▶ [PROBLEM TO SOLVE]: In one to three sentences, explain why, according to the MML vibrato text below, playing the same type of sound "a 64th of a half-step away" gives an effect similar to tremolo.

(Beginning of PAGE EXTRACT)

How does it work? (Whoops don't know mml, but I'm curious anyway lol)

Replying to:MZ952
How does it work? (Whoops don't know mml, but I'm curious anyway lol)
stuff I know for sureSo the @MP8,8,64,0 makes the sound have vibrato. So the actual sound it’s making has vibrato. But I’m also playing the same type of sound a 64th of a half-step away (with @D) (a small bit more than a cent) and that causes them to be very slightly off sync. Because of the science behind sound and all that, the sine waves (@224-@255 before WAVSET or WAVSETA are used) are sometimes in sync doubling the volume, and are sometimes opposites and cancel each other out. This gives an effect similar to tremolo. Normally to add tremolo to MML, you’d use @MA in a similar way to @MP for vibrato, but you can’t do both at the same time using this. But because of this detuning thing, you can do both at once.

(End of PAGE EXTRACT)
(Beginning of PROVIDED DATA)

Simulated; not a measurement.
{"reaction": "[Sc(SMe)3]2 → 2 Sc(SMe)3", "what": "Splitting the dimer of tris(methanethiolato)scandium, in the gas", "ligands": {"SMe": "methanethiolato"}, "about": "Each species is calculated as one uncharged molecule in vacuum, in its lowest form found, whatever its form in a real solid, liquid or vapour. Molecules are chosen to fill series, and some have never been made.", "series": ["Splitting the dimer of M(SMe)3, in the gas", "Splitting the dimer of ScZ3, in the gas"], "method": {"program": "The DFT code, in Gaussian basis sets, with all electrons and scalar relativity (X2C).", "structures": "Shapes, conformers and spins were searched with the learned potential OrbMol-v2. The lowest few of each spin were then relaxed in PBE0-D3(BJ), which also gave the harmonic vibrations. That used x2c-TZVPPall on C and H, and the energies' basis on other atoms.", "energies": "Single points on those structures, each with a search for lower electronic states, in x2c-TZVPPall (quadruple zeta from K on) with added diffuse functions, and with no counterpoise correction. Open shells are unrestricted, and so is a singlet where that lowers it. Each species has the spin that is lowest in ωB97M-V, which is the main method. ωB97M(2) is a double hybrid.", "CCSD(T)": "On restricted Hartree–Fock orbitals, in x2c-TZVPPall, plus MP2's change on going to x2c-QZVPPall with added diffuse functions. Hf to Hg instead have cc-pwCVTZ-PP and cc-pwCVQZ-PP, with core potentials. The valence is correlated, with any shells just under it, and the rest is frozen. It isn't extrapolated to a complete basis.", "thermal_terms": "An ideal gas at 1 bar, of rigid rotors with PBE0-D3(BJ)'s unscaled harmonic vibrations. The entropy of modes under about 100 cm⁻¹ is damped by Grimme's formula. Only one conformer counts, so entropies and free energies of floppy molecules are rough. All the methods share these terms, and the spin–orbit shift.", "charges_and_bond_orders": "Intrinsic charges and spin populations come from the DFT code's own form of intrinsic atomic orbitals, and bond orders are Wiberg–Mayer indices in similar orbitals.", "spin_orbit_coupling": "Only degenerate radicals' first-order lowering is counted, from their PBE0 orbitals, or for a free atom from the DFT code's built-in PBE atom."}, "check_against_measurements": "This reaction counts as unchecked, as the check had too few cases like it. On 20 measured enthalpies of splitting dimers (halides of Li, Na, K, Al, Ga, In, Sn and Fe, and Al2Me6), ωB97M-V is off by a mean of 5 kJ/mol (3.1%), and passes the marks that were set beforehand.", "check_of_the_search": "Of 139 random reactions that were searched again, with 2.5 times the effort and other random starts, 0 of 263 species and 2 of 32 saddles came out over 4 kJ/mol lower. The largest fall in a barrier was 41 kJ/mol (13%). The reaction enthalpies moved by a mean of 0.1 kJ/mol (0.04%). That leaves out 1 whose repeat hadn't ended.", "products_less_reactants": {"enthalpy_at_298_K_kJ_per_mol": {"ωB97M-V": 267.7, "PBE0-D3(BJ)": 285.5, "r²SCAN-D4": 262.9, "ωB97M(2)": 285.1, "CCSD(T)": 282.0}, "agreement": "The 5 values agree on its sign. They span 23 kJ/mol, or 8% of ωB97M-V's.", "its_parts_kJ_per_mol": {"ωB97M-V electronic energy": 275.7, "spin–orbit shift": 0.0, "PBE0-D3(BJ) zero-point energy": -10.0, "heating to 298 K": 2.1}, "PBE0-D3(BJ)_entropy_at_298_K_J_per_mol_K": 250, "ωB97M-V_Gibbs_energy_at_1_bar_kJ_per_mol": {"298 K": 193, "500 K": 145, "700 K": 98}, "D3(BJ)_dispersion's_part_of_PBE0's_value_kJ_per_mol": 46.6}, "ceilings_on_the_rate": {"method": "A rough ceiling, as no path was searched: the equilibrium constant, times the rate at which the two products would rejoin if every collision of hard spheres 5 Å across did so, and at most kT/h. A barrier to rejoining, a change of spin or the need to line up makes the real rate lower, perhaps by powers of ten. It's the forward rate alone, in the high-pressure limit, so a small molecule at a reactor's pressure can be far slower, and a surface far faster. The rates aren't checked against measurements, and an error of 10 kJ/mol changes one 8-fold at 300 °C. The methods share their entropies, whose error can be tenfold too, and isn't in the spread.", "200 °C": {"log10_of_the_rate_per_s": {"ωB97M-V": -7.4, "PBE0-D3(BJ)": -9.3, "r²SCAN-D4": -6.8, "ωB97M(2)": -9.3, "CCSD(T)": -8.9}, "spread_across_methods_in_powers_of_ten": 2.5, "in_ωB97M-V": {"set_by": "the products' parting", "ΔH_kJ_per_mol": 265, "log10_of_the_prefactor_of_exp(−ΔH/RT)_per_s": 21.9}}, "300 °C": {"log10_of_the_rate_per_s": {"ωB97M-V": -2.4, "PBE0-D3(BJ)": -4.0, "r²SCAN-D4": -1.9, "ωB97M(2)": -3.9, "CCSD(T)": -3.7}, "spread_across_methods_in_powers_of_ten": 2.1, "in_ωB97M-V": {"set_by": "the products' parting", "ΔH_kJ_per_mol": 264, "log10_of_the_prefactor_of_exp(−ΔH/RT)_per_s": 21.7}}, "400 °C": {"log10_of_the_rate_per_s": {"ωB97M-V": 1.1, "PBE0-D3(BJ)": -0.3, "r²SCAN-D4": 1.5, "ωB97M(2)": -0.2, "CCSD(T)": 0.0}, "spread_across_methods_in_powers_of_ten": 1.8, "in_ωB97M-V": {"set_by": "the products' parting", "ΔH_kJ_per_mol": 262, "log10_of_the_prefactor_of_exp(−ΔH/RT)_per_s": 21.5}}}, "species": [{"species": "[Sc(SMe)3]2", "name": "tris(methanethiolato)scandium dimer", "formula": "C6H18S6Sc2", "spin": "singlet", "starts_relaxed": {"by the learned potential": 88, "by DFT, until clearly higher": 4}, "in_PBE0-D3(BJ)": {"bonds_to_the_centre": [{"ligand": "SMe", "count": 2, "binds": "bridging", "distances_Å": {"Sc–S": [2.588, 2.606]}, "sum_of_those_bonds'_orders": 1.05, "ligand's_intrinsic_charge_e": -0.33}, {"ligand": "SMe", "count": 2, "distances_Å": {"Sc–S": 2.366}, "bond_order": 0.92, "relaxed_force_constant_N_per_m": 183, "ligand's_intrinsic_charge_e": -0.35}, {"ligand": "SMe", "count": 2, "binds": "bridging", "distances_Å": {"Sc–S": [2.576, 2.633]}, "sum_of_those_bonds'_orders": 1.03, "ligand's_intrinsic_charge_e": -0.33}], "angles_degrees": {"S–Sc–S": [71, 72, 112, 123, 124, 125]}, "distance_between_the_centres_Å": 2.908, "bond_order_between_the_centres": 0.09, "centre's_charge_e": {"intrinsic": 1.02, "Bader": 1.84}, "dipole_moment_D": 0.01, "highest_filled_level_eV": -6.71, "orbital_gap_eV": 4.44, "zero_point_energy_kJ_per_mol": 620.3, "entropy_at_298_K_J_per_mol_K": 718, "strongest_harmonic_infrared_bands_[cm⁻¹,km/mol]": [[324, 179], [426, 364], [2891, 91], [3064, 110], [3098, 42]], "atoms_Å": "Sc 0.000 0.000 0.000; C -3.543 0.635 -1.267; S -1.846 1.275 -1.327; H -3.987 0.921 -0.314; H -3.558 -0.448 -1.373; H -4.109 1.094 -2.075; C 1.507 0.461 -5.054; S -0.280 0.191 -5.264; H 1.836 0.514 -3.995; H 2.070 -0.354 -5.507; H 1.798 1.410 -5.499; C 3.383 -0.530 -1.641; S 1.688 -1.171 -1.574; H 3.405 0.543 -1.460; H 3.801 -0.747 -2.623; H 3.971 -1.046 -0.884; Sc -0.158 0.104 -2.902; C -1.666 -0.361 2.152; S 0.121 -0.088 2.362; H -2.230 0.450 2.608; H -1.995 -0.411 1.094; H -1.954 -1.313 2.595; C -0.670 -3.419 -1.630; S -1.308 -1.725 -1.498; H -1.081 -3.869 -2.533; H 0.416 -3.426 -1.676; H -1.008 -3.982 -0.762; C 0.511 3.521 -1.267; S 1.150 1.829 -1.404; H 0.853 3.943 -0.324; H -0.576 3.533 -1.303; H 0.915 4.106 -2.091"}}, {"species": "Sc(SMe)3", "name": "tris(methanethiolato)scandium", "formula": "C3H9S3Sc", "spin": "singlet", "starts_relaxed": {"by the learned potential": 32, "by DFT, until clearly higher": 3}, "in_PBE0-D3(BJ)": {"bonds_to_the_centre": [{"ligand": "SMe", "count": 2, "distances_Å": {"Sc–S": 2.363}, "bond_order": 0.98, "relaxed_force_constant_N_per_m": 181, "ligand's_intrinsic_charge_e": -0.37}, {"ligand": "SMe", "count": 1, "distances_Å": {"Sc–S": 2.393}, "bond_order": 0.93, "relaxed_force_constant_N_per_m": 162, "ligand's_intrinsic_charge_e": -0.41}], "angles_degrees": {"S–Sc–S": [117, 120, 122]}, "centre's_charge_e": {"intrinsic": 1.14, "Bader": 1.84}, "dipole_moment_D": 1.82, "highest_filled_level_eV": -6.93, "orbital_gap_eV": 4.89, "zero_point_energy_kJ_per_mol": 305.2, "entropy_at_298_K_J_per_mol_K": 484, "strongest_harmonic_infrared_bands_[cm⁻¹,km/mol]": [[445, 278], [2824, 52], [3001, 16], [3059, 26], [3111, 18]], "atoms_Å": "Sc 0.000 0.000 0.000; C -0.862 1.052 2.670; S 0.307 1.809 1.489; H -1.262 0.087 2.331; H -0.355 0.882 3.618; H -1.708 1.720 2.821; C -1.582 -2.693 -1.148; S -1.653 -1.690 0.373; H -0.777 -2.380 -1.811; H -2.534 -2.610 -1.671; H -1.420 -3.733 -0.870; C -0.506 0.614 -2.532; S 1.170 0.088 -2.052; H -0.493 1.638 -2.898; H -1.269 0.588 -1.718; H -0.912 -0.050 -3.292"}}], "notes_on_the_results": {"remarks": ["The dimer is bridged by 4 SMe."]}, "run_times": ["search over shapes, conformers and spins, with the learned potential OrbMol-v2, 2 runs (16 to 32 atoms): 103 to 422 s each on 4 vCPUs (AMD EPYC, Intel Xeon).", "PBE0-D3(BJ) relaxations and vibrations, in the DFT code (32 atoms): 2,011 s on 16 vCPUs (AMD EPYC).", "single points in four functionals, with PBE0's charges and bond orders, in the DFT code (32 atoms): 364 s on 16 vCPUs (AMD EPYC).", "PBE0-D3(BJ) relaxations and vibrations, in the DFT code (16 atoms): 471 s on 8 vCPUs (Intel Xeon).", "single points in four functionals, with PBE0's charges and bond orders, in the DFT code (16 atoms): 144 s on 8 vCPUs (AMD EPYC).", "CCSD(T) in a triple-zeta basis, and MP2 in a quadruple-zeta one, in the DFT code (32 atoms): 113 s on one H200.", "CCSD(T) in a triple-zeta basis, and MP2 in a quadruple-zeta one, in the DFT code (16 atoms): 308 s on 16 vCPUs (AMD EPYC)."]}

(End of PROVIDED DATA)

▶ [WRITTEN REPLY]: The small difference in pitch causes the two sounds to be very slightly off sync. Their sine waves are sometimes in sync, which doubles the volume, and sometimes opposites, which cancel each other out.